**REQUIRED WORK**
Check every line of the entries for "tetragonal", and copy the lines that hold it.
[[ DATA FOR THIS TASK open ]]
Computed values

At the DFT-r2SCAN level, Ga₂MoNb₅ [P-4m2] shows a mass density of 8.64 g/cm3, an E_compound − E_competing phases of 88 meV/atom, a cohesive energy of 5.64 eV per atom and a DOS(E_F) of 1.30 per eV per atom.

According to DFT-r2SCAN, Al₂CaN₂ [P6₃/mmc] has a mass density of 3.16 g/cm3, an E_compound − E_competing phases of 170 meV/atom and a cohesive energy of 4.91 eV per atom.

At the DFT-r2SCAN level, AlGePN₄ [I2₁2₁2₁] shows a mass density of 4.32 g/cm3, an E_compound − E_competing phases of -18 meV/atom and a cohesive energy of 4.99 eV per atom.

At the r2SCAN+rVV10 level, zirconium selenite [R-3] shows a mass density of 3.93 g/cm3, an E_compound − E_competing phases of 35 meV/atom and a cohesive energy of 4.95 eV per atom. Experiment gives Zr(SeO3)2 (phase not stated) a density of 4.3 g/cm³.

Computed values

r2SCAN run on hexagonal NTa2 (P-31m), neutral missing Ta atom finished: energy to create a vacancy of the most electropositive constituent = 2.59 eV, net magnetic moment of the vacancy supercell relative to the pristine supercell = 0.00 Bohr magnetons
r2SCAN run on (30-32) PdSnY surface (P-62m) finished: γ_surf = 1.16 J/m²
r2SCAN run on (102) RuTmZn surface (Pnma) finished: γ_surf = 1.52 J/m²
r²SCAN+rVV10 run on K2NiF4-type Ca2GeO4 finished: G = 99 GPa, elastic modulus = 245 GPa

First-principles data

r2SCAN+rVV10 run on Rb₂CuAuCl₆ (space group I4/mmm, tetragonal) finished: net moment = 0.00 μB per atom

Within transition-state theory on rev-vdW-DF2//r²SCAN+rVV10, MoCl5 adsorbed on a full inhibitor layer of methanesulfonic acid (bound by MeSO3H + OH* → CH3SO3* + H2O; 3.4 per nm²) on a-SiO₂ (4.1 OH/nm²) (10 Pa gas pressure, 1.45 nm² cell) (remark: not checked against measurements; one patch of a glass that a learned potential made; the slab has a lower form; with estimated vibrations) is found to have a log10 of the equilibrium fractional coverage by the intact molecule at 400 °C, ignoring reactions of -9.4.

Computed values

According to r2SCAN+rVV10, ZrRa2Te4 (No. 139) has a volume of 39.8 Å³/atom.

According to r2SCAN, Ba2CaTaO6H (No. 8) has a volume of 14.2 Å³/atom.

According to r2SCAN+rVV10, PbBaLi2 (No. 59) has a volume of 28.7 Å³/atom.

According to r2SCAN, Pt3Ga2Al3Si (P3m1) has a volume of 16.9 Å³/atom.

According to r2SCAN+rVV10, ordered Hg0.5Zn0.5S (No. 122) has a volume of 22.2 Å³/atom.

At the vdW-DF3-opt2 level, Mo2NbTl3S6 (No. 189) shows a volume of 21.4 Å³/atom.

According to r2SCAN, dipotassium disilicate (K2Si2O5) (No. 15) has a volume of 14.8 Å³/atom. Experimentally, K2Si2O5 (Cc) has a volume of 15.15 Å³/atom (150 K, diffraction).

At the r2SCAN level, BeTiGe (No. 194) shows a volume of 13.3 Å³/atom.

At the r2SCAN+rVV10 level, RhCs3ClF5 (No. 8) shows a volume of 23.0 Å³/atom.

According to r2SCAN, Pb4Pt3Cs (No. 166) has a volume of 32.4 Å³/atom.

At the r2SCAN level, Sr3O5 (No. 8) shows a volume of 15.1 Å³/atom.

At the r2SCAN level, Ga2BaH2 (No. 164) shows a volume of 17.5 Å³/atom. When it is measured, the volume is 17.40 Å³/atom (diffraction).

At the r2SCAN+rVV10 level, Ba2TlO3F (No. 107) shows a volume of 18.1 Å³/atom.

At the rev-vdW-DF2 level, PdBrF (P3m1) shows a volume of 20.6 Å³/atom.

At the r2SCAN level, potassium tetrachloroiodate(III) (KICl4) (No. 140) shows a volume of 32.0 Å³/atom. Measurements on KICl4 (P21/c) find a volume of 32.35 Å³/atom (diffraction).

According to optB86b-vdW, Au2Sr3O4Cl2 (No. 139) has a volume of 17.8 Å³/atom.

Simulation summary

Q: What does r2SCAN+rVV10 give for Tl3RuBr7 (P1)?
A: The cell volume per atom is 29.9 A^3/atom.

Q: What does r2SCAN give for CoMn3N4 (No. 121)?
A: The mean atomic spin moment of cobalt including its induced spin density is 2.25 μB.

Q: What does r2SCAN give for Ba2Zn3Al5 (No. 115)?
A: The minimum Zn–Al interatomic distance is 2.64 Å, the closest Zn–Zn contact distance is 2.64 Å, the closest Al–Al contact distance is 2.72 Å and the minimum Ba–Al interatomic distance is 3.44 Å.

Q: What does r2SCAN give for BaY2Ni4Ga2 (C2/m)?
A: The minimum Ni–Ga interatomic distance is 2.40 Å, the minimum Y–Ni interatomic distance is 2.84 Å and the minimum Ba–Ni interatomic distance is 2.91 Å.

Task: estimate the r2SCAN+U result for Ag(VO)2(PO4)2 (No. 14).
Answer: separation of the two highest valence bands in the VBM spin channel 0.00 eV

Q: What does r2SCAN give for CuAu3Al2 (No. 74)?
A: The DOS at EF with SOC is 0.23 per eV per atom.

Q: What does r2SCAN+rVV10 shifted to the HSE06 gap give for C7H6HgI2N2 (No. 14)?
A: The refractive index at 589 nm at 10° to the c axis is 2.00, the n (λ = 589 nm, E at 17° to a) is 2.05 and the nb(589 nm) is 2.15.

Q: What does r2SCAN give for BaRu4Si4 (No. 86)?
A: The Bader partial charge averaged over Ba sites is 1.27 e, the Bader partial charge averaged over Ru sites is -0.87 e and the Bader partial charge averaged over Si sites is 0.55 e.

Q: What does r2SCAN shifted to the HSE06 gap give for Hf2TiPd4Sb4 (No. 121)?
A: The calculated absorption edge offset above Eg is 0.53 eV, the direct absorption onset at α = 10 μm⁻¹ is 1.61 eV, the direct-transition absorption coefficient α(589 nm) is 52 per μm and the limiting efficiency of a 0.5-micrometre-thick solar cell based on the direct absorption spectrum is 18.2 %.

Q: What does r2SCAN give for Sr4RhO6 (No. 167)?
A: The bulk modulus divided by modulus of rigidity is 1.90, the longitudinal sound velocity is 5.63 km/s, the transverse wave speed cT is 3.13 km/s, the average sound velocity is 3.48 km/s, the characteristic Debye temperature Θ is 423 K and the minimum lattice contribution to the thermal conductivity is 1.1 W m-1 K-1.

Q: What does r2SCAN give for Ti3CrCo2 (No. 65)?
A: The C44 is 75.0 GPa, the C55 is 70.0 GPa and the C66 is 60.6 GPa.

Task: estimate the r2SCAN result for CuIn2GeO6 (P1).
Answer: bulk modulus divided by modulus of rigidity 2.46, longitudinal sound velocity 6.10 km/s, transverse wave speed cT 3.13 km/s, average sound velocity 3.51 km/s, characteristic Debye temperature Θ 468 K and minimum lattice contribution to the thermal conductivity 1.4 W m-1 K-1

Task: estimate the r2SCAN+U result for Sn5W8O22 (P63/m).
Answer: number of electrons in occupied 2p states per O atom 4.9 and O 2p-band center vs. VBM (occupied states) -4.16 eV

Q: What does r2SCAN give for Ti2Cr4Al3C3 (No. 15)?
A: The shear modulus is 124 GPa, the Young modulus is 294 GPa, the Poisson's ratio is 0.19, the density is 4.86 g/cm^3, the inverse volume compressibility is 157 GPa and the elastic anisotropy index Aᵁ is 0.07.

Q: What does r2SCAN+rVV10 give for Rb2YInI6 (No. 146)?
A: The minimum Y–I interatomic distance is 3.02 Å, the minimum In–I interatomic distance is 3.34 Å and the minimum Rb–I interatomic distance is 3.63 Å.

Task: estimate the r2SCAN+U result for Fr2MnF5 (No. 123).
Answer: cell volume per atom 23.1 A^3/atom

Computed values

PBEsol run on barium peroxide (BaO₂) in Cmce, neutral vacant Ba site (site 1 of 2), 24-site supercell finished: total spin moment ms of the cell = 2 μ_B, largest local magnetic moment (spin contribution) = 0.194 μ_B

1. 1T-hafnium disulphide (space group No. 164): r2SCAN+rVV10 effective mass of electrons 0.65 mₑ
2. orthorhombic Ga3Al2P3S3 (space group No. 25): r2SCAN effective mass of electrons 0.51 mₑ
3. orthorhombic Sr2ZnP2 (strontium zinc phosphide) (space group No. 59): r2SCAN effective mass of electrons 0.30 mₑ
4. orthorhombic Ga7Sb5Se2I2 (space group No. 44): r2SCAN+rVV10 effective mass of electrons 0.15 mₑ
5. IrSbSe (space group Pca21): r2SCAN effective mass of electrons 0.71 mₑ
6. tetragonal LiMnBi intermetallic (space group No. 129): r2SCAN+rVV10 effective mass of electrons 0.70 mₑ
7. monoclinic CdSbS2Br (space group No. 12): r2SCAN+D4 effective mass of electrons 0.44 mₑ
8. tetragonal SnI2·2H2O (space group No. 119): r2SCAN effective mass of electrons 0.24 mₑ
9. rhombohedral CaSnN2 (calcium tin nitride) (space group No. 166): r2SCAN effective mass of electrons 0.22 mₑ
10. rhombohedral Ba2PbWO6 (barium lead tungsten oxide) (space group No. 148): r2SCAN effective mass of electrons 0.70 mₑ
11. rhombohedral CaMgSn2O6 (calcium magnesium tin oxide) (space group No. 146): r2SCAN effective mass of electrons 0.35 mₑ
12. orthorhombic bismuth metasilicate (Bi2SiO5) (space group No. 39): r2SCAN effective mass of electrons 0.48 mₑ
13. monoclinic Ca3GeSe2S2 (space group No. 8): r2SCAN, without spin-orbit coupling effective mass of electrons 0.25 mₑ
14. cubic cadmium aluminum selenide (CdAl2Se4) (space group No. 227): r2SCAN+rVV10 effective mass of electrons 0.14 mₑ
15. trigonal LiCrS2 (lithium chromium sulfide) (space group No. 164): r2SCAN effective mass of electrons 1.38 mₑ
16. tetragonal Ca4GeS5 (space group No. 139): r2SCAN effective mass of electrons 0.24 mₑ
{"compound": "Pt2SSeTe2", "space_group": "P3m1", "method": "GGA-PBEsol", "density of states within about 0.4 eV of the Fermi level [states/eV per atom]": 0.316}
{"compound": "MoReS2TeSe", "space_group": "Pm", "system": "1/1 superlattice", "method": "r²SCAN", "density of states within about 0.4 eV of the Fermi level [states/eV per atom]": 0.405}
{"compound": "Al2Ga2N2PAs", "space_group": "Pm", "system": "1/1 superlattice", "method": "revPBE+D3(BJ)", "density of states within about 0.4 eV of the Fermi level [states/eV per atom]": 0.102}
{"compound": "hcp Os", "method": "GGA-PBE", "density of states within about 0.4 eV of the Fermi level [states/eV per atom]": 0.596, "Drude plasma energy (mean over directions) [eV]": 8.577, "Drude plasma energy (in the basal plane) [eV]": 8.081, "Drude plasma energy (along c) [eV]": 9.492, "resistivity times mean free path, ρλ (mean over directions) [10⁻¹⁶ Ω m²]": 5.497, "resistivity times mean free path, ρλ (in the basal plane) [10⁻¹⁶ Ω m²]": 6.373}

Calculated properties

PBEsol gives AlBN2 (space group P3m1) (+2% biaxial strain in the (0001) plane, other dimensions held) a minimum optical phonon frequency ω_min at the Γ point (imaginary modes negative) of 301.1 1/cm and a mean electronic dielectric constant ε_∞ of 4.976.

Simulation summary

Q: What does DFT-HSE06 give for As3In4N (No. 156) (4.5 GPa)?
A: The DOS within ~0.2 eV of E_F is 0.049 states/eV per atom.

Task: estimate the DFT-HSE06 result for Ge9Pb7 (No. 156) (remark: without LO-TO splitting).
Answer: highest optical phonon frequency at Γ 249 cm⁻¹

First-principles data

Ag2BiZn2AlTe2O12 [I41/acd] | r²SCAN | net magnetization 0.00 μB per atom
BiAlTeO$_6$ [P$\bar{3}$1c, #163] | r²SCAN | net magnetization 0.00 μB per atom
CoAl$_2$ [Fm$\bar{3}$m, #225] | GGA-PBEsol | net magnetization 0.00 μB per atom
antiperovskite Mn3HgN [Pm-3m] | r²SCAN | net magnetization 0.73 μB per atom
Li$_3$Sc$_3$Mo$_4$S$_{14}$ [P1, #1] | r²SCAN | net magnetization 0.00 μB per atom
Ga$_5$Al$_3$Se$_{12}$ [R3m, #160] | r²SCAN+rVV10 | net magnetization 0.00 μB per atom
MgHgAs$_8$ [P2$_1$, #4] | r²SCAN | net magnetization 0.00 μB per atom
Th$_2$Te$_3$ [Pnma, #62] | r²SCAN+rVV10 | net magnetization 0.00 μB per atom
InGa$_3$O$_4$(OH)$_4$ [Pm, #6] | r²SCAN | net magnetization 0.00 μB per atom
LiInSi$_2$N$_4$ [I$\bar{4}$2m, #121] | r²SCAN | net magnetization 0.00 μB per atom
MgAl$_3$SiP$_5$ [P1, #1] | r²SCAN | net magnetization 0.00 μB per atom
Be$_4$HfN$_4$ [P$\bar{3}$m1, #164] | r²SCANh | net magnetization 0.00 μB per atom
ZnTeO$_3$ [Pnma, #62] | r²SCANh | net magnetization 0.00 μB per atom
LiPtSb [P63/mmc] | r²SCAN | net magnetization 0.00 μB per atom
PdAg$_6$Sn$_4$Si$_6$As$_{12}$ [I$\bar{4}$3m, #217] | r²SCAN | net magnetization 0.00 μB per atom
HfCuSi [Pnma] | GGA-PBEsol | net magnetization 0.00 μB per atom
Y$_2$MoO$_6$ [C2/c, #15] | r²SCAN | net magnetization 0.00 μB per atom
CsKSb$_2$S$_4$ [C2, #5] | r²SCAN+rVV10 | net magnetization 0.00 μB per atom
LiAs$_3$O$_8$ [Cmmm, #65] | r²SCAN | net magnetization 0.00 μB per atom
BaSrScGaO5 [C2] | r²SCAN | net magnetization 0.00 μB per atom
Pd$_4$Cu$_2$AgH$_3$ [I4mm, #107] | r²SCAN+rVV10 | net magnetization 0.00 μB per atom
Sr$_2$LaO$_3$ [C2/m, #12] | r²SCAN+rVV10 | net magnetization 0.00 μB per atom
orthorhombic LaYO$_3$ | r²SCAN | net magnetization 0.00 μB per atom
SrCoN [P4/mmm, #123] | r²SCAN | net magnetization 0.00 μB per atom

Crystal & Method & Shortest W-H distance (centre to ligand) [Å] & Longest W-H distance (centre to ligand) [Å] & Intrinsic atomic orbital charge on the central W [e] & Bader charge on the central W [e] \\
\hline
gaseous WH5 & PBE0-D3(BJ) & 1.663 & 1.717 & 0.77 & 1.65 \\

PET-OMat-S (machine-learned potential) run on Mg-Pt-In compound Mg3Pt2In2 (R-3m) finished: ΔE_f = -0.57 eV atom⁻¹
DFT (PBEsol) run on C4SiTa2Zr (P3m1) (remark: without LO-TO splitting) finished: highest phonon wavenumber at q = 0 (without LO–TO splitting) = 700 cm-1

First-principles data

Q: What does r²SCAN give for SrGa2S4 in Fddd?
A: The elastic constant C44 is 17.9 GPa, the elastic constant C55 is 21.2 GPa and the elastic constant C66 is 32.7 GPa.

Task: estimate the r2SCAN+rVV10 result for Bi2 Ca1 Rh1 in P4/nmm.
Answer: partial DOS of Ca 3d states at E_F per eV and Ca atom 0.30, partial DOS of Rh 4d states at E_F per eV and Rh atom 0.66, partial DOS of Bi 6s states at E_F per eV and Bi atom 0.025 and partial DOS of Bi 6p states at E_F per eV and Bi atom 0.46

{"compound": "tetragonal AgInTe2", "space_group": "I-42d", "system": "antisite In on the Ag sublattice (InAg)", "method": "HSE", "remark": "further charges may be stable", "transition level above valence band (+2/0) [eV]": 0.89, "transition level below conduction band (+2/0) [eV]": 0.10}
{"compound": "orthorhombic O6Ta2Zn", "system": "(131) surface, top layer 2 O, then O, from the bulk band edges", "method": "r²SCAN", "ionization potential [eV]": 7.91}
{"compound": "rhombohedral Al7GaO12", "space_group": "R-3", "system": "substitutional Dy on the Ga site (DyGa)", "method": "r²SCAN with HSE06 band edges", "remark": "4f levels left out", "transition level above valence band (+1/0) [eV]": 1.17, "transition level below conduction band (+1/0) [eV]": 6.23, "transition level above valence band (0/-2) [eV]": 7.04, "transition level below conduction band (0/-2) [eV]": 0.36}
{"compound": "Sc0.067In0.933N", "space_group": "P6_3mc", "system": "randomly substituted solid solution", "method": "HSE", "calculated band gap with spin-orbit coupling [eV]": 1.03}
{"compound": "hexagonal CSi", "space_group": "P6_3mc", "system": "substitutional P on the C site (PC), at (0, 0, 0.3) on Wyckoff site 2a, growth optimized to form this defect", "method": "r²SCAN with HSE06 band edges", "remark": "further charges may be stable", "formation energy with Fermi level at valence band top (charge +1) [eV]": -0.07, "formation energy with Fermi level at valence band top (charge 0) [eV]": 2.73}
{"compound": "tetragonal GeP4SiZn2", "space_group": "I-4", "system": "substitutional Al on the Ge site (AlGe)", "method": "r²SCAN with HSE06 band edges", "transition level above valence band (0/-1) [eV]": 0.04, "transition level below conduction band (0/-1) [eV]": 1.85}
{"compound": "orthorhombic AlInN2", "space_group": "Pmc2_1", "system": "interstitial H (H_i), under the most favorable growth conditions for the defect", "method": "r²SCAN with HSE06 band edges", "formation energy with Fermi level at valence band top (charge +1) [eV]": -0.38, "formation energy with Fermi level at valence band top (charge 0) [eV]": 2.10, "formation energy with Fermi level at valence band top (charge -1) [eV]": 4.77}
{"compound": "monoclinic Al2Te5", "space_group": "C2/m", "method": "r²SCAN+rVV10 with HSE06 band edges", "p type limit above valence band [eV]": -0.26, "n type limit below conduction band [eV]": 0.36}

With PBEsol ΔSCF on r2SCAN+rVV10 geometries, we obtain for a surface O atom (bonded to H and Si, and to Hf of the adsorbate; 0.1 Å above the adsorbate-free surface's top heavy atom; one of 2 alike) beside intact adsorbed HfF4 on hydroxylated α-cristobalite SiO₂(101) (single silanols, 4.9 OH/nm²) (adsorbed at a surface density of 0.61 × 10¹⁴ per cm²) (remark: its lab check passed, but had no case like this) an O 1s binding energy (referenced to the vacuum level of the adsorbate-free surface, calibrated to one measured line) of 539.60 eV and an O 1s core-level shift with respect to the substrate line of 1.66 eV.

According to optB88-vdW//r2SCAN+rVV10, the reaction Mo(CO)6 → Mo(CO)6* (between the inhibitors) at a full inhibitor layer of 2,2,6,6-tetramethyl-3,5-heptanedione (enol) (bound by Hthd → C11H19O2* + ½ H2; 1.3 per nm²) on clean Mo(110) surface (surface cell area 1.54 nm²) (remark: not checked against measurements) has an energy change of reaction from isolated reactants to adsorbed products of -3.64 eV.
According to r2SCAN+rVV10, the reaction Ru(tmm)(CO)3 → Ru(tmm)(CO)2* + CO* (Ru(tmm)(CO)3 = tricarbonyl(trimethylenemethane)ruthenium) at a full inhibitor layer of hexanethiol (bound by HexSH → C6H13S* + ½ H2; 5.7 per nm²) on clean Ru(0001) surface (surface cell area 1.57 nm²) (remark: not checked against measurements; a spectator ligand has slipped on or left its metal; the inhibitors move aside, over an unknown barrier) has an energy change of reaction from isolated reactants to adsorbed products of 1.01 eV.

First-principles data

B4Co5Mg2 (Fmmm); r2SCAN; compression modulus 182 GPa
O7P2V (P21); r2SCAN+U; compression modulus 71 GPa
Cd4MgS5 (I-4); r2SCAN+U; compression modulus 60 GPa
BiKO2 (C2/c); r2SCAN; compression modulus 32 GPa
MnOs (Pmma); r2SCAN; compression modulus 209 GPa
Ti3Re2Ga (P4/mmm); r2SCAN; compression modulus 188 GPa
titanium monoselenide (P-6m2); r2SCAN; compression modulus 123 GPa
NaBeAsO4 (I-4); r2SCAN; compression modulus 65 GPa
Li2SiSe3 (Cmc21); r2SCAN; compression modulus 32 GPa
LaPt2GaSi (P4/nmm); r2SCAN; compression modulus 142 GPa
CdO3V (Pnma); r2SCAN; compression modulus 94 GPa
BrCa6H2N3 (P-3m1); r2SCAN; compression modulus 57 GPa
Ta2V3B6 (Cmmm); r2SCAN; compression modulus 291 GPa
MoO5P (Cc); r2SCAN+U; compression modulus 65 GPa
Ti3Tl (I4/mmm); r2SCAN; compression modulus 107 GPa
AgInSnS4 (Imma); r2SCAN; compression modulus 71 GPa
orthorhombic calcium titanate (Pnma); r2SCAN; compression modulus 191 GPa [experiment: bulk modulus = 177 GPa (perovskite, adiabatic)]
CaTh3N4 (Cmmm); r2SCAN+rVV10; compression modulus 162 GPa
Co2PS3 (P21); r2SCAN; compression modulus 135 GPa
B6Cr2Y (Immm), ISPIN = 1; r2SCAN; compression modulus 244 GPa
SnTe4Zr (Cmc21); r2SCAN+rVV10; compression modulus 26 GPa
GaNiTa4 (P4/nbm); r2SCAN; compression modulus 211 GPa
Ca2Mn3O8 (C2/m); r2SCAN+U; compression modulus 144 GPa [experiment: bulk modulus = 130 GPa (monoclinic layered, 120 K, high-pressure neutron powder diffraction)]
alpha-lithium oxide; r2SCAN+rVV10; compression modulus 89 GPa [experiment: bulk modulus = 90 GPa (anti-fluorite)]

Simulation summary

Within HISS, the Ti4N3 (100) surface (space group I4/mmm, no. 139) (8.4 Å slab) is found to have a D(E) averaged from about 0.2 eV below to about 0.2 eV above EF of 0.359 states/eV per atom. the Nb2NiGe2 (001) surface (space group C2/m, no. 12) (8.2 Å slab) was studied in HSE06 hybrid DFT, where its D(E) averaged from about 0.2 eV below to about 0.2 eV above EF equals 0.342 states/eV per atom. Within DFT (PBEsol), the SrCa2Pd2 (100) surface (space group P4/mbm, no. 127) (3.9 Å slab) (remark: doubtful) is found to have a D(E) averaged from about 0.2 eV below to about 0.2 eV above EF of 0.408 states/eV per atom. Cr8Ru (space group I4/mmm) was studied in DFT-LDA, where its D(E) averaged from about 0.2 eV below to about 0.2 eV above EF equals 0.981 states/eV per atom. the TiCoPtGa (100) surface (space group I-4m2, no. 119) (3.9 Å slab) was studied in HSE06 hybrid DFT, where its D(E) averaged from about 0.2 eV below to about 0.2 eV above EF equals 0.328 states/eV per atom. the fluorite-type PtIn2 (311) surface (5.8 Å slab) was studied in DFT-LDA, where its D(E) averaged from about 0.2 eV below to about 0.2 eV above EF equals 0.640 states/eV per atom. Ba2Mg2Ga (space group C2/c, no. 15) was studied in HSE06 hybrid DFT, where its D(E) averaged from about 0.2 eV below to about 0.2 eV above EF equals 0.502 states/eV per atom. The (11-20) surface of AgIn3 (space group P-6m2) (4.8 Å film) was studied in HSE06 hybrid DFT, where its D(E) averaged from about 0.2 eV below to about 0.2 eV above EF equals 0.395 states/eV per atom.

Simulation summary

clean AlN(10-10) surface, Al atom (bonded to 3 C, and to N of the surface) of intact adsorbed AlMe3, surface coverage 1.08 nm⁻² by PBEsol ΔSCF on r2SCAN+rVV10 geometries (remark: its lab check passed, but had no case like this; at best metastable, as a reacted form is lower) -> core-level Al 2p3/2 binding-energy shift (relative to the substrate's own line) 0.24 eV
Calculated properties

Compound & Symmetry & System & Functional & Electron work function [eV] & measured \\
\hline
Cu3Si & Pmmn & (010) surface, ending in CuSi over 2 Cu & DFT (r2SCAN) & 4.5 & - \\
HgEu & Pm3̄m & (110) facet, outermost layer HgEu, subsurface HgEu & DFT (r2SCAN) & 3.0 & - \\
NiMgGe & Pnma & (100) facet, outermost layer 2 Mg, subsurface Ni & DFT (r2SCAN) & 3.4 & - \\
La₅Ge₆ & Cmmm & (001) facet, outermost layer La₂Ge₄, subsurface La₃Ge₂ & DFT (r2SCAN) & 3.5 & - \\
Heusler AlNbRu₂ & - & (100) facet, outermost layer 2 Ru, subsurface NbAl & DFT (r2SCAN) & 4.0 & - \\
L12 AlFe₃ & - & (110) facet, outermost layer 2 Fe, subsurface FeAl & DFT (r2SCAN) & 3.9 & - \\
PrRh2Ge2 & I4/mmm & (001) surface, ending in half a plane of Pr over Ge & DFT (r2SCAN) & 2.3 & - \\
WTa₃ & Immm & (011) facet, outermost layer Ta, subsurface Ta and W & DFT (r2SCAN) & 3.9 & - \\
OsSr₂NaO₆ & P2₁/c & (101̄) facet, outermost layer O, subsurface O and O & DFT (r2SCAN) & 4.3 & - \\
β-FeSi₂ & - & (110) facet, outermost layer Si, subsurface Si and Si & DFT (r2SCAN) & 5.0 & FeSi2 (Cmce): work function = 4.7 eV (film, ultraviolet photoelectron spectroscopy) \\
AlPt₅P & P4/mmm & (100) facet, outermost layer Pt₃P, subsurface Pt₂Al & DFT (r2SCAN) & 5.4 & - \\
Nb₃S₅ & P1 & (100) facet, outermost layer S, subsurface NbS, S, S, Nb and Nb & DFT (r2SCAN) & 5.0 & - \\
[[ DATA FOR THIS TASK closed ]]
**OUTPUT OF THE EXERCISE**
r2SCAN+rVV10 run on Rb₂CuAuCl₆ (space group I4/mmm, tetragonal) finished: net moment = 0.00 μB per atom
6. tetragonal LiMnBi intermetallic (space group No. 129): r2SCAN+rVV10 effective mass of electrons 0.70 mₑ
8. tetragonal SnI2·2H2O (space group No. 119): r2SCAN effective mass of electrons 0.24 mₑ
16. tetragonal Ca4GeS5 (space group No. 139): r2SCAN effective mass of electrons 0.24 mₑ
{"compound": "tetragonal AgInTe2", "space_group": "I-42d", "system": "antisite In on the Ag sublattice (InAg)", "method": "HSE", "remark": "further charges may be stable", "transition level above valence band (+2/0) [eV]": 0.89, "transition level below conduction band (+2/0) [eV]": 0.10}
{"compound": "tetragonal GeP4SiZn2", "space_group": "I-4", "system": "substitutional Al on the Ge site (AlGe)", "method": "r²SCAN with HSE06 band edges", "transition level above valence band (0/-1) [eV]": 0.04, "transition level below conduction band (0/-1) [eV]": 1.85}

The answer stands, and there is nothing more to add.